* **What to produce**
The records below hold a stretch from the line with "rev-vdW-DF2 gives the" through the line with "r2SCAN predicts that"; return exactly those lines, ends included, and nothing more.

* **Items listed in a dataset**
>>>>

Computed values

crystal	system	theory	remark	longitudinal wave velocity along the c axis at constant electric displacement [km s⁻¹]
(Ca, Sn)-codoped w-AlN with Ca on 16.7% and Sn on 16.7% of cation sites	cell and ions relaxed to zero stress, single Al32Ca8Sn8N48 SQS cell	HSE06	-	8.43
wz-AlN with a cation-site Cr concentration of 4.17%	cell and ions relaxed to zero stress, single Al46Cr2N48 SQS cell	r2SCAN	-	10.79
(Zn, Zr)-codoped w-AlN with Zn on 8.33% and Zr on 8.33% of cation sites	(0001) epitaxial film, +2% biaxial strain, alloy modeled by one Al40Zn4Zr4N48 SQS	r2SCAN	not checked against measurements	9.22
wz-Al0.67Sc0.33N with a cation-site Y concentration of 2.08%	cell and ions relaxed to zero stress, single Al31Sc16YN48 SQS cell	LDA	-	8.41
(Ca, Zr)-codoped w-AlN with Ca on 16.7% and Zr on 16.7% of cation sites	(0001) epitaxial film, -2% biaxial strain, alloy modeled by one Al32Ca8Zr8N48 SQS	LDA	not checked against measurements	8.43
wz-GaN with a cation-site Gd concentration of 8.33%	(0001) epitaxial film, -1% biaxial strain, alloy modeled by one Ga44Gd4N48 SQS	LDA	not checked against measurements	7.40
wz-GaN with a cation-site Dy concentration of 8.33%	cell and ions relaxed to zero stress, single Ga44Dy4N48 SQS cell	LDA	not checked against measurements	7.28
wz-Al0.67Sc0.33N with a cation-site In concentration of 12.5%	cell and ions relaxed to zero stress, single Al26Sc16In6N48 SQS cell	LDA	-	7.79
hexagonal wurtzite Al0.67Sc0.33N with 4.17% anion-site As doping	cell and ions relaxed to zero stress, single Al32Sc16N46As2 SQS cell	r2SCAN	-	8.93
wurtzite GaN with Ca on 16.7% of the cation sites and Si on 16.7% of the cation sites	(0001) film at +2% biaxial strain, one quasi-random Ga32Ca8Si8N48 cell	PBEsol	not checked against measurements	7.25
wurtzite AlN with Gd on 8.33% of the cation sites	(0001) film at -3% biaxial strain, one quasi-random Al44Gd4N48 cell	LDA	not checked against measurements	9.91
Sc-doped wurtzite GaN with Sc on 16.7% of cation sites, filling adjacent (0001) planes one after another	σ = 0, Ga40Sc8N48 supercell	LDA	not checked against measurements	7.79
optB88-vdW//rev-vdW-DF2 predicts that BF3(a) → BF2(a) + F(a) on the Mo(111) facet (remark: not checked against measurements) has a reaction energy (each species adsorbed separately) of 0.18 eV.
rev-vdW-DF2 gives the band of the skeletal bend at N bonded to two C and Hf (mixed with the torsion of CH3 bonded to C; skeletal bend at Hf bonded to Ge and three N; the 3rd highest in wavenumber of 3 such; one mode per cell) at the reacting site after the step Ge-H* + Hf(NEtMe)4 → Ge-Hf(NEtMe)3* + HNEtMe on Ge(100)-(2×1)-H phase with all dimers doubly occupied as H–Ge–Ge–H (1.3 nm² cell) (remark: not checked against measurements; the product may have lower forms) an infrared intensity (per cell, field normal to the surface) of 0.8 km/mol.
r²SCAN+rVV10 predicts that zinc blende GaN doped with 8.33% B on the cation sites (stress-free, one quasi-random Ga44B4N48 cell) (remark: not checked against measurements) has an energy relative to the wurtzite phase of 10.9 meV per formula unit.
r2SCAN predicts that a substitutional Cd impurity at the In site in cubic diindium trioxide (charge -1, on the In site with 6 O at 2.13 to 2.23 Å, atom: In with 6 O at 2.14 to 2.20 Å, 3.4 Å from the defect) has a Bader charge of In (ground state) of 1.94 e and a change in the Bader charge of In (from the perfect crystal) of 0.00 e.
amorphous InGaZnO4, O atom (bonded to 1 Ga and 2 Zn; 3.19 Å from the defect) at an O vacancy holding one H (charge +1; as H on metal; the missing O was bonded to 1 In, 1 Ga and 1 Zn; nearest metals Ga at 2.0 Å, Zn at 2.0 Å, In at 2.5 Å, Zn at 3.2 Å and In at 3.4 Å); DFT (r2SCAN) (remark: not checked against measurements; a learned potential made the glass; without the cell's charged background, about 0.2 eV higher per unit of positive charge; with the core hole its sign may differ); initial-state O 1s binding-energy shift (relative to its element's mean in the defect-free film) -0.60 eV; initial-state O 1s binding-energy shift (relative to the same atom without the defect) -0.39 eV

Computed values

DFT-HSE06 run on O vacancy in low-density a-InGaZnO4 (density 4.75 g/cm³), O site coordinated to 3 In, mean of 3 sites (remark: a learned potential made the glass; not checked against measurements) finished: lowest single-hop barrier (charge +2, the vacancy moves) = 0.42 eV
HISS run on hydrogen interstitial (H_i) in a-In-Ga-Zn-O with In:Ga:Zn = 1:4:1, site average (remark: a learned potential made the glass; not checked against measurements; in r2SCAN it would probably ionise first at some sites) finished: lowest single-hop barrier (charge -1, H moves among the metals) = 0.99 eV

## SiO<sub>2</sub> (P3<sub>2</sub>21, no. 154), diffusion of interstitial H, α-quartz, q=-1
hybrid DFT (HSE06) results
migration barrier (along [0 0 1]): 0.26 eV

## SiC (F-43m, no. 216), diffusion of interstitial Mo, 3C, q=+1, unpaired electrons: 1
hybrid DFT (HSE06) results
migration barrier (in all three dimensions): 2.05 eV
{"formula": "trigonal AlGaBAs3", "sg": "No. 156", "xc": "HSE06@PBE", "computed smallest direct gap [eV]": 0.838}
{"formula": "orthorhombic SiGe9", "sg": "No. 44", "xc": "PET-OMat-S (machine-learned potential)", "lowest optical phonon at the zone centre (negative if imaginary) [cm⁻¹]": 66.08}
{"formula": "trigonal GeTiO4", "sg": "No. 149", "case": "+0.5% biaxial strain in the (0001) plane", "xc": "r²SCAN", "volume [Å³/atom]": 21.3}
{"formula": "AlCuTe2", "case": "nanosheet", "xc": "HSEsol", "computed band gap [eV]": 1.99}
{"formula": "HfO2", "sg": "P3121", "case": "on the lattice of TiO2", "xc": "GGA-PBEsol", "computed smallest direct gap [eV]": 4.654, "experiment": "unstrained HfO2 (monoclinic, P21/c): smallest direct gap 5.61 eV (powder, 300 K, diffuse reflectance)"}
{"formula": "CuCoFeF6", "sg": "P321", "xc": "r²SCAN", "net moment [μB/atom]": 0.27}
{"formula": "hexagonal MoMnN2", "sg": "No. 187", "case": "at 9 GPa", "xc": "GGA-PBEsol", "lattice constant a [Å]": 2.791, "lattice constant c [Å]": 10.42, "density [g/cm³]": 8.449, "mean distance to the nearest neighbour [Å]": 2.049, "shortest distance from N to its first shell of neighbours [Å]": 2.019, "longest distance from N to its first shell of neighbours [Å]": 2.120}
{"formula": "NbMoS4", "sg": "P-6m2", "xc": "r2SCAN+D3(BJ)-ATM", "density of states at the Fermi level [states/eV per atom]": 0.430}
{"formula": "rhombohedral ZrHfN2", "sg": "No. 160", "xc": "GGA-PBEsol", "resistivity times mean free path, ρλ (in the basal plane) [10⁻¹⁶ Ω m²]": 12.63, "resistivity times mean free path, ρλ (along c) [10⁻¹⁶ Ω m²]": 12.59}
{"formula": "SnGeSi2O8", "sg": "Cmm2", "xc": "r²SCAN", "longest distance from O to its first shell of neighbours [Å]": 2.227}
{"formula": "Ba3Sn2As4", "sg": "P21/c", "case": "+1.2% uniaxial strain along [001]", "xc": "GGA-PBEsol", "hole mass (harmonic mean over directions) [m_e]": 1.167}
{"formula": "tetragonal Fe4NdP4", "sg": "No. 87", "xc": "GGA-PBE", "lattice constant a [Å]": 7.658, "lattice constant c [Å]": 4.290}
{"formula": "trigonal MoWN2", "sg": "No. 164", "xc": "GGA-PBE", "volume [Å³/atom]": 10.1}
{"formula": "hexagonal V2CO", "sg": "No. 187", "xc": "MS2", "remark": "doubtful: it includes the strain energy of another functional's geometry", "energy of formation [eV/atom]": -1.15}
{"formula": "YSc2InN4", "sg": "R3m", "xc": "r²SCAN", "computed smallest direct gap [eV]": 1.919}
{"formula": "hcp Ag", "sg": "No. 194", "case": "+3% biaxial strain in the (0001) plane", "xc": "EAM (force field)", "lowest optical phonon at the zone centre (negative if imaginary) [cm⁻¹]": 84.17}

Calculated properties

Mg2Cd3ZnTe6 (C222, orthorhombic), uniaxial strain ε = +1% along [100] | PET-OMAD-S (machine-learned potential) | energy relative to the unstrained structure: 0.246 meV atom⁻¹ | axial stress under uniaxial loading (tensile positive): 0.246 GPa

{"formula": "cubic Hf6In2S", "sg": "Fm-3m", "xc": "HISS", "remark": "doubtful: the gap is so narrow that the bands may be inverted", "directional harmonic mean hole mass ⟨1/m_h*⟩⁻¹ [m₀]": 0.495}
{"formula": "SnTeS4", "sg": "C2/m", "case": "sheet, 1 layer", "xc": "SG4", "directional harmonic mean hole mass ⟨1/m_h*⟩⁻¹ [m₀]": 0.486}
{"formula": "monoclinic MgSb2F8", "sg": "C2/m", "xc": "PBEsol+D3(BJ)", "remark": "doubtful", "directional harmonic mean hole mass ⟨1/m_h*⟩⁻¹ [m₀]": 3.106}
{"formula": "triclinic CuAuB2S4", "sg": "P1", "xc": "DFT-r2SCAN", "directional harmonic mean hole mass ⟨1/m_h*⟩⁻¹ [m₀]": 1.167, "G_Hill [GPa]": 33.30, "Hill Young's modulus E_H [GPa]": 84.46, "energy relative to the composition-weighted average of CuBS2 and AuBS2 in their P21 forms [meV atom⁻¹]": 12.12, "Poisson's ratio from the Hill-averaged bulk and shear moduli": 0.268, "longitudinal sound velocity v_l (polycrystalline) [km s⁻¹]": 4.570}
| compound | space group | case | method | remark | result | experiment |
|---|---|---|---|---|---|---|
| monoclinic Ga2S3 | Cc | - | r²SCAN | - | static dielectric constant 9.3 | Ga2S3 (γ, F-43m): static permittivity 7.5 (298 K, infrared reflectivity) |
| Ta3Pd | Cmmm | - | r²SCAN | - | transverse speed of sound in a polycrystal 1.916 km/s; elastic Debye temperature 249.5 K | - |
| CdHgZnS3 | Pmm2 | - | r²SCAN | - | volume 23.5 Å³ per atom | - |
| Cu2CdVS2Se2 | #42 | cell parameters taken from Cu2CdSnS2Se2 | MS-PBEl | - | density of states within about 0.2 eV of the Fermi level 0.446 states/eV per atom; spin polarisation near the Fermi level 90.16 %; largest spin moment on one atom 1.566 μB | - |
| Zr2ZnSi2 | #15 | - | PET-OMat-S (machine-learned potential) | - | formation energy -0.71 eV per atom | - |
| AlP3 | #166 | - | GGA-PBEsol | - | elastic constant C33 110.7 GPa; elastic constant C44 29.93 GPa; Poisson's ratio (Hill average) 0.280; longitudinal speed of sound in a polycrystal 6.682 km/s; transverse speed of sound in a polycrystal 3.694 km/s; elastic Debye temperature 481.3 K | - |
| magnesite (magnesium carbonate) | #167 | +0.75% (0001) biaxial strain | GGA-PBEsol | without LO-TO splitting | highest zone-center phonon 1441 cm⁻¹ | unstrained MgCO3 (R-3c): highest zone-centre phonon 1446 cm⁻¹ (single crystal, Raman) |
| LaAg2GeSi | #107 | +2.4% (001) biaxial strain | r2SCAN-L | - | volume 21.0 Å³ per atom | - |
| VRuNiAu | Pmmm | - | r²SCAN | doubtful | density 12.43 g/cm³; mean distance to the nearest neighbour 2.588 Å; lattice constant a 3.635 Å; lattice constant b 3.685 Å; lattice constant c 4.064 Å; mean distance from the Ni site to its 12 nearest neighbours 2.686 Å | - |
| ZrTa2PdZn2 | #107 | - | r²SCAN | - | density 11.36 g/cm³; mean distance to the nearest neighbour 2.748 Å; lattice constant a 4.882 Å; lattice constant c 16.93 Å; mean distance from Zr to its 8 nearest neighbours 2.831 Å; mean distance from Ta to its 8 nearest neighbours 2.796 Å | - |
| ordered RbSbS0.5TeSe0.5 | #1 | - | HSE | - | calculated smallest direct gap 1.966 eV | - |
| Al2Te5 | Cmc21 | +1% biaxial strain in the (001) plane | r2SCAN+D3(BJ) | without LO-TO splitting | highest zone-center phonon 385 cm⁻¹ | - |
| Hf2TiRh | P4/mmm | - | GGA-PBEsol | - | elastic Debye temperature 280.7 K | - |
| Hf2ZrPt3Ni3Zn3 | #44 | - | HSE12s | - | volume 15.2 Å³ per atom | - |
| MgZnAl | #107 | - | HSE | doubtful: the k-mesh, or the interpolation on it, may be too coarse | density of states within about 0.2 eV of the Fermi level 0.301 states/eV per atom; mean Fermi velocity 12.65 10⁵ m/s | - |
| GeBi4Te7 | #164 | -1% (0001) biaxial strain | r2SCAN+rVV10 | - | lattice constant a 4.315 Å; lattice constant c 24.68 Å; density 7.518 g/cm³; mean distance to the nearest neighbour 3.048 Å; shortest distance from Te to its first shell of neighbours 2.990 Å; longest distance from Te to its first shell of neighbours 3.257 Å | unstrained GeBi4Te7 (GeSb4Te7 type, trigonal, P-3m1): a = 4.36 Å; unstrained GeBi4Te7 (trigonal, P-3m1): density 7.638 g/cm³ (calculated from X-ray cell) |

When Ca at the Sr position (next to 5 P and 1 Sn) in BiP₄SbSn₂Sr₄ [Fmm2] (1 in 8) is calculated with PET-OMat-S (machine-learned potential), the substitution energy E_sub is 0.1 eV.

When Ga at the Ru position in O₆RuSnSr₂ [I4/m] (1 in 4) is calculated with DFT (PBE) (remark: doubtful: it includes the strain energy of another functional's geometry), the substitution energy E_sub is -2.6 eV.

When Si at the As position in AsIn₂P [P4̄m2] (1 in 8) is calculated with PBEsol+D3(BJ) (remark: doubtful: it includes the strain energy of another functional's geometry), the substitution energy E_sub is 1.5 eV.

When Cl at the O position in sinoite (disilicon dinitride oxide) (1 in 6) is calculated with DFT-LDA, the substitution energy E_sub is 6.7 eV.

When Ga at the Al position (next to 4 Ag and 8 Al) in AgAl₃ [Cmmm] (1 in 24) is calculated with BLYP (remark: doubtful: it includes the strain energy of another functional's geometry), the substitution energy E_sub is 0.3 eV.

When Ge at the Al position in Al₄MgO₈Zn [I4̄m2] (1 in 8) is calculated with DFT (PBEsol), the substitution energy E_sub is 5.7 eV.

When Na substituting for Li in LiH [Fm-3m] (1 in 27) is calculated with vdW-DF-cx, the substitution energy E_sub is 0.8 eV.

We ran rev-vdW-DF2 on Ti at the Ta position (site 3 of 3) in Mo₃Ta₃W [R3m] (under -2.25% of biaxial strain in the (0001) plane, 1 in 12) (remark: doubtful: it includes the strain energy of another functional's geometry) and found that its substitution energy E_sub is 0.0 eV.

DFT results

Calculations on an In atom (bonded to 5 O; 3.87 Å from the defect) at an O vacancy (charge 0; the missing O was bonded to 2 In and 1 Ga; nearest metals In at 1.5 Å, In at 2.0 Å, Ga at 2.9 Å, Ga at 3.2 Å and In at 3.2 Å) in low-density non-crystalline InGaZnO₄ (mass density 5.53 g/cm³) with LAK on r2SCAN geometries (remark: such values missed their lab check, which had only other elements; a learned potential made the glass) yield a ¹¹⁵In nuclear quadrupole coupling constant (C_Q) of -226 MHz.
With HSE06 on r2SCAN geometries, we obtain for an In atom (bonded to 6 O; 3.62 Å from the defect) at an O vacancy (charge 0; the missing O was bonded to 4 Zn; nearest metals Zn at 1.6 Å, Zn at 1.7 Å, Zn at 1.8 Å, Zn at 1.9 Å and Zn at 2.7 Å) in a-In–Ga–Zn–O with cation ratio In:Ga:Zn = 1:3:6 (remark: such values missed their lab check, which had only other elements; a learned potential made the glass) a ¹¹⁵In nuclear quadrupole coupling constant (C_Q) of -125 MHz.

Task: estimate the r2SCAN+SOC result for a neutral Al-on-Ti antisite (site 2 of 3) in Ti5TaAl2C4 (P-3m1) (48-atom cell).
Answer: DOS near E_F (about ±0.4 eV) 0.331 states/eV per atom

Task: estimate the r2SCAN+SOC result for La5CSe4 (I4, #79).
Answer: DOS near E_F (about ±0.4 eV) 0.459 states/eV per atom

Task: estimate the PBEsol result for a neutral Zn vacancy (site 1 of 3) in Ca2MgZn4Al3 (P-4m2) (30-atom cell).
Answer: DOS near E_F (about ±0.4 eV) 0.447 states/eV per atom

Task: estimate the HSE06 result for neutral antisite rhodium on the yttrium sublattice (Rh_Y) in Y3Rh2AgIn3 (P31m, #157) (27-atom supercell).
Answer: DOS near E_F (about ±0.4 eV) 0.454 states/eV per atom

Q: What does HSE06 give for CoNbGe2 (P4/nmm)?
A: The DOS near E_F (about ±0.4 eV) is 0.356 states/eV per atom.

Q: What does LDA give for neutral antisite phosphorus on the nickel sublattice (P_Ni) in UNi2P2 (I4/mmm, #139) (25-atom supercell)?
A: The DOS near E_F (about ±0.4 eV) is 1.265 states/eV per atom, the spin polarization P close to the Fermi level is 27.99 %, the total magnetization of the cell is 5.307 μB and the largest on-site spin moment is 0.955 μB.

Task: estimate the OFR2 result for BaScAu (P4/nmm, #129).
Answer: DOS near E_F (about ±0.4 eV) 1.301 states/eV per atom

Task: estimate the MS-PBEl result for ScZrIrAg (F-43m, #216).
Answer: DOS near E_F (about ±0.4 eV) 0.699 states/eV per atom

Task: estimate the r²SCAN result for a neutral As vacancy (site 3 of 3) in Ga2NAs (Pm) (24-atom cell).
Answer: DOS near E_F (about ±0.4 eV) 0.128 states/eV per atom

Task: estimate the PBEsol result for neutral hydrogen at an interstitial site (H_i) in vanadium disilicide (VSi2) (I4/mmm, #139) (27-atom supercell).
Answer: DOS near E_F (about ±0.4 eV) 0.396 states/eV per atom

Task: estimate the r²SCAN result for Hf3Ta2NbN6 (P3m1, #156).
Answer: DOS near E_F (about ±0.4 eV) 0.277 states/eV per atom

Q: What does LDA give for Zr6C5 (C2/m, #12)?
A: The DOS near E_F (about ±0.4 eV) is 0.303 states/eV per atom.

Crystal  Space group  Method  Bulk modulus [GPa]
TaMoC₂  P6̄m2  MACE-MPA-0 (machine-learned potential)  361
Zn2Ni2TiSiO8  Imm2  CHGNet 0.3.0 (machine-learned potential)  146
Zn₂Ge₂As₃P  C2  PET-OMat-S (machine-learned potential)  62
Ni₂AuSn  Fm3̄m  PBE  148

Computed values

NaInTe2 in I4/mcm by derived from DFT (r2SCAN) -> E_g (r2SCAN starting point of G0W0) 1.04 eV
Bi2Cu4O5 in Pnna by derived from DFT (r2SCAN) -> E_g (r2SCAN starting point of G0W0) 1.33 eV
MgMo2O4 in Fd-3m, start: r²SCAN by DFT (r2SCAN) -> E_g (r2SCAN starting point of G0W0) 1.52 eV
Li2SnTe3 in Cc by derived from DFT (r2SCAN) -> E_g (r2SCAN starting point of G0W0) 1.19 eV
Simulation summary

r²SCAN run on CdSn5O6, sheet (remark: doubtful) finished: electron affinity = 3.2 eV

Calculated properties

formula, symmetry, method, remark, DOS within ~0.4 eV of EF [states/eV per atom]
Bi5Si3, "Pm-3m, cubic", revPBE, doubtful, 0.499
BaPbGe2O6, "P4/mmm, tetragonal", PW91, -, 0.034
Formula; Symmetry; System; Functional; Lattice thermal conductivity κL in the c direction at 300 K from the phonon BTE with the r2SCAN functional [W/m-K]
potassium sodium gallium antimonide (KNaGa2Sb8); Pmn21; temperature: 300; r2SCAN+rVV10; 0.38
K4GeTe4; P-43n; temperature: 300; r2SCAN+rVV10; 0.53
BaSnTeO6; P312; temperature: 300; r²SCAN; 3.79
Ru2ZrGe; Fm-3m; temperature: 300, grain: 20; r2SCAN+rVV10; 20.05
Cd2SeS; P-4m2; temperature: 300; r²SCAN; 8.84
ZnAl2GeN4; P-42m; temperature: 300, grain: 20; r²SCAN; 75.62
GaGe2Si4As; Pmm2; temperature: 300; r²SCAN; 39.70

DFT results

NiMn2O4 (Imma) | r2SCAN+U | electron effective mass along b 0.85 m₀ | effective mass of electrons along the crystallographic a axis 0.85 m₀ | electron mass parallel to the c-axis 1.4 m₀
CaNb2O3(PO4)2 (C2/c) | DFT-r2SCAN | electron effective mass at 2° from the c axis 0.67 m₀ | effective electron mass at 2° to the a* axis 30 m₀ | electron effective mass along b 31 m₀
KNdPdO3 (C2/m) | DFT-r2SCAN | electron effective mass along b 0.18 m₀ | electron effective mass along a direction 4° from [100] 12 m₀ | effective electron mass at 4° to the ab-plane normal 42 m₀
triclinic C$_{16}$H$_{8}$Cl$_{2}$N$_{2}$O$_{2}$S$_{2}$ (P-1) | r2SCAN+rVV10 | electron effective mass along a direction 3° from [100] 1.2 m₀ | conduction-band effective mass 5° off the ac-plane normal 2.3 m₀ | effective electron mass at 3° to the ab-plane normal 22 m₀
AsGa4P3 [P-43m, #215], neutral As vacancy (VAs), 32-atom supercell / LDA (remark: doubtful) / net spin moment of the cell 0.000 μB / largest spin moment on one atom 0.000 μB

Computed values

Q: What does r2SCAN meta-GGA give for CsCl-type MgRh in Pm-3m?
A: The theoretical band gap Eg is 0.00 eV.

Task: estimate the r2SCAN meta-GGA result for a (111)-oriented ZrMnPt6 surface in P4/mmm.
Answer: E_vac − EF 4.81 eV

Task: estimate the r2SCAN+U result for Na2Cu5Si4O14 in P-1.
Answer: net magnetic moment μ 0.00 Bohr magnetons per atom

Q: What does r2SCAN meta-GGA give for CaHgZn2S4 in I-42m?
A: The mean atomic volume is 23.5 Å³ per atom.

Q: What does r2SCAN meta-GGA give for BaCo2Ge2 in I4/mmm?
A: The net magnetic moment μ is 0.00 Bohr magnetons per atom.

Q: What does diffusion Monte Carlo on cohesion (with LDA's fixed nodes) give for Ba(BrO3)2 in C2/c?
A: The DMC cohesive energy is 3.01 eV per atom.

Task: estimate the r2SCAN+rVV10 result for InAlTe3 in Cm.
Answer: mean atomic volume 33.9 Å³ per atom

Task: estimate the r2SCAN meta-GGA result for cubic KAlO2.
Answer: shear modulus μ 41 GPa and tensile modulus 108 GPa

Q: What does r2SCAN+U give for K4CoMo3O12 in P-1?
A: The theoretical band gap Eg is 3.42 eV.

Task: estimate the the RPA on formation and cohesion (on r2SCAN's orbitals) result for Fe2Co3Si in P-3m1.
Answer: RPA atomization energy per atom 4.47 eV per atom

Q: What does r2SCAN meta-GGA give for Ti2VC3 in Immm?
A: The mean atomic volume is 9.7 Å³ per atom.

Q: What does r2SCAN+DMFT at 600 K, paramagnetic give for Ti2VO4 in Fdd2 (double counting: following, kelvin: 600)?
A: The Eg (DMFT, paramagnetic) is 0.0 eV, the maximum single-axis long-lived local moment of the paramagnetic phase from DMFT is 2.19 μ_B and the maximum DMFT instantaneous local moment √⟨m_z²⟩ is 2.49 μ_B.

<<<<

* **Your solution**
rev-vdW-DF2 gives the band of the skeletal bend at N bonded to two C and Hf (mixed with the torsion of CH3 bonded to C; skeletal bend at Hf bonded to Ge and three N; the 3rd highest in wavenumber of 3 such; one mode per cell) at the reacting site after the step Ge-H* + Hf(NEtMe)4 → Ge-Hf(NEtMe)3* + HNEtMe on Ge(100)-(2×1)-H phase with all dimers doubly occupied as H–Ge–Ge–H (1.3 nm² cell) (remark: not checked against measurements; the product may have lower forms) an infrared intensity (per cell, field normal to the surface) of 0.8 km/mol.
r²SCAN+rVV10 predicts that zinc blende GaN doped with 8.33% B on the cation sites (stress-free, one quasi-random Ga44B4N48 cell) (remark: not checked against measurements) has an energy relative to the wurtzite phase of 10.9 meV per formula unit.
r2SCAN predicts that a substitutional Cd impurity at the In site in cubic diindium trioxide (charge -1, on the In site with 6 O at 2.13 to 2.23 Å, atom: In with 6 O at 2.14 to 2.20 Å, 3.4 Å from the defect) has a Bader charge of In (ground state) of 1.94 e and a change in the Bader charge of In (from the perfect crystal) of 0.00 e.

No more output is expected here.